I may be opening a can of worms...
But, what prevents a user from running across clusters in a "normal
OMPI", i.e., non-ALPS environment? When he puts hosts into his
hostfile, does it parse and abort/filter non-matching hostnames? The
problem for ALPS based systems is that nodes are addressed via NID,PID
pairs at the portals level. Thus, these are unique only within a
cluster. In point of fact, I could rewrite all of the ALPS support to
identify the nodes by "cluster_id".NID. It would be a bit inefficient
within a cluster because, we would have to extract the NID from this
syntax as we go down to the portals layer. It also would lead to a
larger degree of change within the OMPI ALPS code base. However, I
can
give ALPS-based systems the same feature set as the rest of the world.
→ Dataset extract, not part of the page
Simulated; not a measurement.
{"formula": "Ca4PbPo5", "space_group": "I4/mmm", "property": "refractive index and optical absorption", "method": {"name": "r²SCAN+rVV10 by independent particles, moved to HSE06's gap, without excitons, local fields, phonons or spin–orbit coupling", "program": "dft", "known_error": "In our test on PbTe, whose gap spin–orbit coupling nearly closes, this method falsely made it a solar cell of 28% efficiency."}, "notes": ["If p, d or f levels of Pb and Po form a band edge, spin–orbit coupling mixes them, which can shrink the spread between polarisations.", "The onsets share the error of HSE06's gap. In our tests on 56 compounds of Tl, Pb or Bi, HSE06 without spin–orbit coupling missed the measured gap by 0.5 eV on average, and was usually too wide.", "Coordinates of k are in the reciprocal axes of the conventional cell.", "The remaining notes are on the crystal's structure and ground state.", "Nearly all the compounds of Po from which the hull is built are copies of like elements' compounds, so a missing competing phase is likelier than usual.", "The ground state's two gaps alone don't show whether spin–orbit coupling has inverted the bands.", "Without spin–orbit coupling, the gap in r²SCAN+rVV10 of a compound of Pb, Bi or Po can be far wider than the real one, as it is in PbTe and Bi₂Te₃.", "With spin–orbit coupling a gap in r²SCAN+rVV10 is usually too narrow, unless the bands are inverted, so it needn't be nearer the real one than the gap without."], "caution": "Some of these results are doubtful; see the notes after them.", "structure": {"cell": {"a": 4.617, "c": 32.703}, "sites": [["Ca", "4e", 0, 0, 0.2008], ["Ca", "4e", 0, 0, 0.3996], ["Pb", "2a", 0, 0, 0], ["Po", "2b", 0, 0, 0.5], ["Po", "4e", 0, 0, 0.1011], ["Po", "4e", 0, 0, 0.2999]], "relaxed_in": "r²SCAN+rVV10", "starting_structure": "a guess, made by putting other elements into another crystal's structure, with its cell estimated from like compounds, by learned potentials and a fit to DFT's volumes"}, "values": {"refractive_index_at_long_wavelengths": 3.22, "electronic_permittivity": 10.3, "refractive_index_at_589_nm": 2.7, "refractive_index_at_589_nm_by_polarisation": {"across c": 2.83, "along c": 3.34}, "birefringence_at_long_wavelengths": 0.455, "birefringence_at_589_nm": 0.513, "abbe_number": null, "onset_of_direct_absorption_at_1_per_μm_eV": 1.31, "onset_above_band_gap_eV": 0.01, "onset_of_direct_absorption_at_10_per_μm_eV": 1.76, "direct_absorption_at_589_nm_per_μm": 47, "efficiency_of_an_ideal_solar_cell_0.5_μm_thick_by_direct_absorption_percent": 32.0}, "ground_state": {"method": "r²SCAN+rVV10", "program": "dft", "energy_above_hull_meV_per_atom": 8, "magnetic_order": "none"}, "notes_on_the_results": {"notes": ["Spin–orbit coupling takes much of HSE06's gap, so this spectrum, which lacks it, may be far from the real one.", "Every transition is moved up by 0.12 eV, which makes the least direct gap 1.30 eV, as in HSE06. That is also its band gap.", "The transition across r²SCAN+rVV10's least direct gap, at the zone-boundary point k = (0.5, 0, 0.5), is allowed: its Kane energy 2|p|²/m is 2.71 eV, as a mean over polarisations (4.1 across c and 0.00 along c).", "Some polarisation reaches 1 per μm at 1.30 eV, and at 2.67 eV all of them do, a spread of 1.37 eV. By axis, it is first reached at 1.30 eV across c and 2.67 eV along c.", "Up to 8 eV, the mean ε₂, smoothed by 0.1 eV, has peaks of 17 at 2.0 eV and 19 at 3.6 eV.", "Light of 589 nm lies above the direct gap, so the index there is the real part of a complex one, which we haven't tested and which can change fast with the wavelength. The mean index doesn't rise from 656 nm to 486, where it is 4.94 and 2.71, so it has no Abbe number.", "Sunlight (AM1.5G) offers 35.8 mA/cm² above the band gap of 1.30 eV, of which a film 500 nm thick on a mirror, with no reflection at its front, absorbs 34.6. With only the radiative loss of a perfect absorber with that gap, a film's efficiency would be 32.0%.", "Spin–orbit coupling, which is left out, narrows the least direct gap by 0.92 eV, and may move the onsets by as much. A solar cell's efficiency could be far from this one.", "Spin–orbit coupling may invert these bands, which would make this spectrum's edge false."]}, "run_times": {"this_property": ["HSE06 single point with band energies (10 atoms, 49 k-points, bands at 3 k-points): 2.1 min on 16 vCPUs (Intel Xeon).", "r²SCAN+rVV10 single point with independent-particle optics, 2 runs (10 atoms, 49 k-points): 19 s (1 k-point for the optics, 38 empty bands) and 2.1 min (80 empty bands, k·p interpolation between the k-points) on 4 vCPUs (AMD EPYC).", "Together these used 43 vCPU-minutes."]}}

It just is more efficient to use an additional pointer in the
orte_node_t structure and results is a far simpler code structure.
This
makes it easier to maintain.
The only thing that "this change" really does is to identify the
cluster
under which the ALPS allocation is made. If you are addressing a node
in another cluster, (e.g., via accept/connect), the clustername/NID
pair
is unique for ALPS as a hostname on a cluster node is unique between
clusters. If you do a gethostname() on a normal cluster node, you are
going to get mynameNNNNN, or something similar. If you do a
gethostname() on an ALPS node, you are going to get nidNNNNN; there is
no differentiation between cluster A and cluster B.
Perhaps, my earlier comment was not accurate. In reality, it provides
the same degree of identification for ALPS nodes as hostname provides
for normal clusters. From your perspective, it is immaterial that it
also would allow us to support our limited form of multi-cluster
support. However, of and by itself, it only provides the same
level of
identification as is done for other cluster nodes.
--
Ken
-----Original Message-----
From: Ralph Castain [mailto:r...@lanl.gov]
Sent: Monday, September 22, 2008 2:33 PM
To: Open MPI Developers
Cc: Matney Sr, Kenneth D.
Subject: Re: [OMPI devel] [OMPI svn] svn:open-mpi r19600
The issue isn't with adding a string. The question is whether or not
OMPI is to support one job running across multiple clusters. We made a
conscious decision (after lengthy discussions on OMPI core and ORTE
mailing lists, plus several telecons) to not do so - we require that
the job execute on a single cluster, while allowing connect/accept to
occur between jobs on different clusters.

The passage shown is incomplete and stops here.